The tool has proved effective when it comes to onboarding specific long-dated strategies from large clients. One global macro fund wanted to trade a long-dated FX swap with a tenor of more than three years. Such trades can be greatly affected by changes in interest rates, and the fund would not have been sufficiently margined under the traditional NOP framework. HSBC was able to factor interest rates sensitivity metrics and agree a margin framework with the client ahead of the trade so that both sides were comfortable.
Bonamy says the tool also gives confidence to new clients as it enables them to better understand their risk profiles and how their margins are calculated: “They know how we are going to measure and assess the risk. They know exactly what the framework is, and how they can work within this framework. It gives them the full understanding on how we operate and, as such, you can design a framework that can scale with their trading strategies.”
Weighing up the options
HSBC has made significant changes to the way it manages FX options risk.
Its clientele includes some of the largest macro hedge funds, which have become more sophisticated in the way they trade options. However, the ways in which FX prime brokerages have traditionally measured the risk of options trades – for example, by including the delta of the option in the NOP limit calculation – have become outdated.
The bank has worked with clients on factoring vega limits, a model used by most options trading desks to measure sensitivity to implied volatility.

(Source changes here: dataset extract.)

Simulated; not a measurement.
{"formula": "Fr2CaZn3F12", "space_group": "R-3m", "property": "electric field gradients and quadrupole couplings", "method": {"name": "r²SCAN", "program": "dft", "known_error": "In our tests on 74 crystals, none a known magnet or with a U, 83 quadrupole couplings lay typically 10% from the measured ones, but small ones can be far off, and in four salts with nearly degenerate d orbitals Fe's Mössbauer splittings were mostly 1.6 to 3 times too large."}, "notes": ["The gradients are for atoms at rest. Vzz is the tensor's principal value of largest size. A coupling is the size of eQVzz/h, for the isotope's tabulated quadrupole moment Q (Stone, IAEA, INDC(NDS)-0833, 2021). A site's number counts its element's sites in the structure's order.", "We haven't compared a gradient at Fr with measurement, so the known error doesn't cover it.", "The gradients are those of the magnetic state, whose order, uneven filling of the orbitals or slight distortion can give a site a gradient or an asymmetry that the structure's symmetry forbids. Where it makes a site's atoms differ, the largest is given. An NQR line leaves out the hyperfine field of that order, which would split it.", "The values leave out spin–orbit coupling.", "The remaining notes are on the crystal's structure and ground state.", "Nearly all the compounds of Fr from which the hull is built are copies of like elements' compounds, so a missing competing phase is likelier than usual.", "Without a U, r²SCAN can turn an insulating oxide or halide with moments into a metal.", "r²SCAN can give a metal moments that are too large, or that the real one lacks, and can choose the wrong order."], "caution": "Some of these results are doubtful; see the notes after them.", "values": {"sites": {"Fr": {"Vzz_1e21_V_per_m2": -2.83, "asymmetry": 0.0}, "Ca": {"Vzz_1e21_V_per_m2": 2.16, "asymmetry": 0.0, "isotope": "43Ca", "quadrupole_coupling_size_MHz": 2.13, "highest_NQR_line_MHz": 0.456}, "Zn": {"Vzz_1e21_V_per_m2": -0.93, "asymmetry": 0.07, "Vzz_axis": "at 90° to its shortest bond (to F)", "isotope": "67Zn", "quadrupole_coupling_size_MHz": 2.74, "highest_NQR_line_MHz": 0.821}, "F1": {"Vzz_1e21_V_per_m2": 15.4, "asymmetry": 0.17}, "F2": {"Vzz_1e21_V_per_m2": 11.5, "asymmetry": 0.1}}}, "structure": {"cell": {"a": 7.481, "c": 18.254}, "sites": [["Fr", "6c", 0, 0, 0.3846], ["Ca", "3a", 0, 0, 0], ["Zn", "9d", 0.5, 0, 0.5], ["F", "18h", 0.1273, 0.8727, 0.1746], ["F", "18h", 0.1499, 0.8501, 0.9376]], "relaxed_in": "r²SCAN", "starting_structure": "a guess, made by putting other elements into another crystal's structure, with its cell estimated from like compounds, by learned potentials and a fit to DFT's volumes"}, "ground_state": {"method": "r²SCAN", "program": "dft", "energy_above_hull_meV_per_atom": 0, "magnetic_order": "ferromagnetic", "kind_of_order_is_decided_in_this_method": false}, "notes_on_the_results": {"notes": ["At Zn, a coarser mesh of k-points changes the gradient by 15%.", "Among the atoms of Zn, Vzz lies along 3 different directions.", "At Fr, Ca, F1 and F2, a coarser mesh of k-points may change the gradient by up to a quarter, or by 0.04 × 10²¹ V/m² where it is small.", "The remaining notes are on the crystal's structure and ground state.", "The magnetic order is undecided, since the lowest states are too close to rank with confidence.", "The ground state's Fermi level lies about 0.5 eV below a gap of about 5.7 eV, with 2 holes between them for every 18 atoms."]}, "run_times": {"this_property": ["r²SCAN single point with electric field gradients, 2 runs (18 atoms, spin-polarised): 44 s (7×7×7 k-mesh) and 87 s (9×9×9 k-mesh) on 16 vCPUs (Intel Xeon)."]}}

By being able to monitor and control this risk more effectively, HSBC has been able to capture increased growth, with clients trading exotic FX options without creating additional risk management issues.
“NOP limits may have worked 15 years ago, but as clients are getting more and more sophisticated and their portfolios are becoming more diverse as well, we’ve had to adapt so that our risk methodology reflects the complexities within a portfolio,” says Laman.

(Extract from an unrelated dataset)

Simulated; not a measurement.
{"film": "NiSi", "face": "NiSi(111)", "precursor": "Ni(CH2CHCH2)2", "co_reactants": ["SiCl4", "H2"], "about": "A calculated cycle of thermal atomic layer deposition (ALD), in growth on one face of the film itself, so it says nothing of nucleation on another material. Its values are calculated, and use a measurement only where they say so. The precursor and the process may never have been tried, and volatility wasn't calculated. * marks an adsorbed species, (g) a gas and (s) a solid. Formulas show which atoms are joined, and no multiple bonds.", "caveat": "In rev-vdW-DF2's tests of this slab with Cl, CO and an adatom, a finer k-mesh than the energies' moved an energy of adsorption by up to 0.01 eV (0.8%), a wider cell (where the site was the same) by 0.009 eV (0.7%), and more held layers by 0.03 eV (2.3%), where the percentages are of those energies' mean size.", "series": ["Thermal ALD on NiSi(111) with SiCl4 and then H2, in which the metal's precursor changes", "Thermal ALD on NiSi(111) from Ni(CH2CHCH2)2, in which the co-reactant changes", "Thermal ALD from Ni(CH2CHCH2)2 and SiCl4 and then H2, in which the film or its face changes"], "conditions": "Ni(CH2CHCH2)2 at 10 Pa for 2 s, then SiCl4 at 100 Pa for 10 s, then H2 at 100 Pa for 10 s, each followed by 5 s in vacuum.", "method": {"slab": "The slab was cut from the crystal at rev-vdW-DF2's lattice (a = 5.156, b = 3.364, c = 5.600 Å), and is 8.2 Å thick, with its lowest 57% of atoms held and Ni and Si outermost. In rev-vdW-DF2 it had the lowest surface energy, by only 1 to 3%, of 39 endings of 9 low-index faces that aren't polar, each in its smallest cell, at chemical potentials midway between those of the film's equilibria with its two neighbouring solids.", "dft": "Plane-wave PAW DFT in our DFT code. Each adsorbed fragment and each step was calculated alone on a slab about 11 to 14 Å wide. Learned potentials proposed poses and paths, and rev-vdW-DF2 gave the structures and the adsorbates' harmonic vibrations. r²SCAN+rVV10, optB88-vdW and RPBE are single points on those. optB88-vdW is close kin to rev-vdW-DF2, so their agreement shows little. RPBE has no dispersion, and can leave a molecule unbound on those structures, which acts as a false barrier to its landing, so its kinetics means little for bulky precursors.", "network": "The steps were listed by rule: the loss of each ligand, the scissions of small fragments, chosen transfers of H and of ligands, and the ways to volatile products. A step outside that list may be faster. A metal complex or silane that any of our cycles doses is taken only in the pose in which it lands, even where a step makes it on the face. Some have a form that is lower by 0.2 to about 2 eV, so such a step can be far too slow. A larger ligand breaks down only by the one or two routes that a rough search with the learned potential PET-MAD found easiest, and takes H in one order. That choice matters: for one Ru precursor, adding other cycles' carbon fragments cut the growth 7 to 600 times, and the precursor's own deposition thousands of times.", "rates": "Harmonic transition-state theory, on the adsorbates' own modes less a saddle's lowest, with those under 50 cm⁻¹ raised to that, and ideal gases with their full entropy. There's no tunnelling, and equivalent paths count once. Diffusion and a molecule's landing in its adsorbed state are assumed to have no barrier. An atom joins or leaves a solid, with no barrier, as a bare adatom. On a flat face a lone one usually lies well above the solid, so the last ligand may leave more easily at a real step or island. A metal atom can also do so with one of the face's O, as at a kink, and in a further run with one halogen. Either can give etching, which may or may not be real. Where DFT's layers of a compound film's own elements, or of Al or Zn, gather into islands, atoms also pass straight between those and the solids, which can speed etching as well as growth, though a step's values are a lone adatom's. Other atoms first have to leave theirs.", "simulation": "Our own mean-field rate equations, with 15 sites a nm² and nothing fitted to measurements, ran from the clean face until the cycles repeated, or for 20 to 100 cycles. A longer run, or shorter time steps, can change an outcome, even one that isn't marked as still changing. By-products never return, one with a metal, Si or B but no C or H leaves no faster than its vapour pressure in that functional allows (where it isn't also a reactant, and the calculated solids and 100 Pa of O2 can make it up; RPBE's is often many powers of ten above the others', and can give false etching), and the face keeps its structure. In a cycle, residues stay on top and block the face, and a solid that their chemical potentials favour is only noted. The precursor was also run by itself, on the steps that all its cycles on this face share, and once more with its metal's carbides, nitrides, oxides and phosphides free to grow and one atomic layer of the film within reach. Any carbon of its own can also become graphite, with no barrier, in a third such run, and in no other. No other solid has a surface of its own, so the model can miss the growth of an oxide that ends a real window. The metal and each calculated compound of the film's two elements can grow, with no barrier to nucleation or to mixing, though a bare metal atom reaches a compound only through its pure solid, and one atomic layer of the earlier film can react in each cycle, or in the whole of a reactant's run by itself. Many windows rest on that depth: with four layers, the growth or the precursor used moved by over 10%, at the usual dose or a hundredfold one, at 59% of 1,936 points in compounds' windows in rev-vdW-DF2. Si or B that nothing takes up stays adsorbed, so its dose limits itself by assumption.", "crowding": "A fragment's binding weakens as in DFT's layers of it, or of one with the same two or more atoms other than H, and steeply beyond the densest, which a small cell can make too sharp for a large ligand. Any other, and NH3, is raised by the layer's spreading pressure times its van der Waals footprint, and if it's volatile by at most its binding. A gas with a calculated vapour pressure counts as volatile above 1e-4 Pa, a sharp switch that can itself set an onset. A metal complex's saddle is raised as its reactants are, and any other by the mean of its two sides. There are no hydrogen bonds between unlike species, so NH3 and H2O are hindered too much. In 267 of our rev-vdW-DF2 calculations of a fragment or a saddle in a layer of another, made after this rule was chosen, the mean rise was 0.60 eV, and 0.93 eV by this rule, whose mean error was 0.45 eV (68% of the rises' mean size). 67% of those layers were of O, H, NH or Cp, and 89% on pure metals. A full layer can jam, since a step's products need their whole size in it, which can give a false lack of growth.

She says HSBC shares this data with clients so they too can see the risk components of their FX options trades within their portfolio.
We’ve had to adapt so that our risk methodology reflects the complexities within a portfolio
Gemma Laman
In addition, the bank has given clients self-service capabilities over how their FX options trades are compressed. This year, it launched an in-house compression app within its FXPB portal that enables clients to proactively view and run their own compression opportunities. Once executed, the trade cancellations and booking process are automated and can be plugged directly into the client’s risk system to minimise any manual touchpoints.
This gives clients greater control on reducing their gross notional options positions, which have become costly as a result of the uncleared margin rules. Being able to remove FX options from the balance sheet also allows clients to optimise executing broker lines and eliminate pin risk from boxed options positions.
Since the introduction of the new functionality, total FX options compressed by HSBC have increased by $100 billion notional year-on-year.
“A lot of our big clients are utilising these features on a weekly basis to keep a very operationally efficient book,” says Laman.
Bonamy adds that the new compression feature is a prime example of how HSBC is constantly creating new solutions with clients to meet specific and bespoke needs.
“In terms of products, it’s about having a very symbiotic relationship with the client,” he says. “We have the pleasure and the chance to have some of the largest clients on [Wall Street], and we are co-creating and improving HSBC’s FXPB for the sake of the industry.”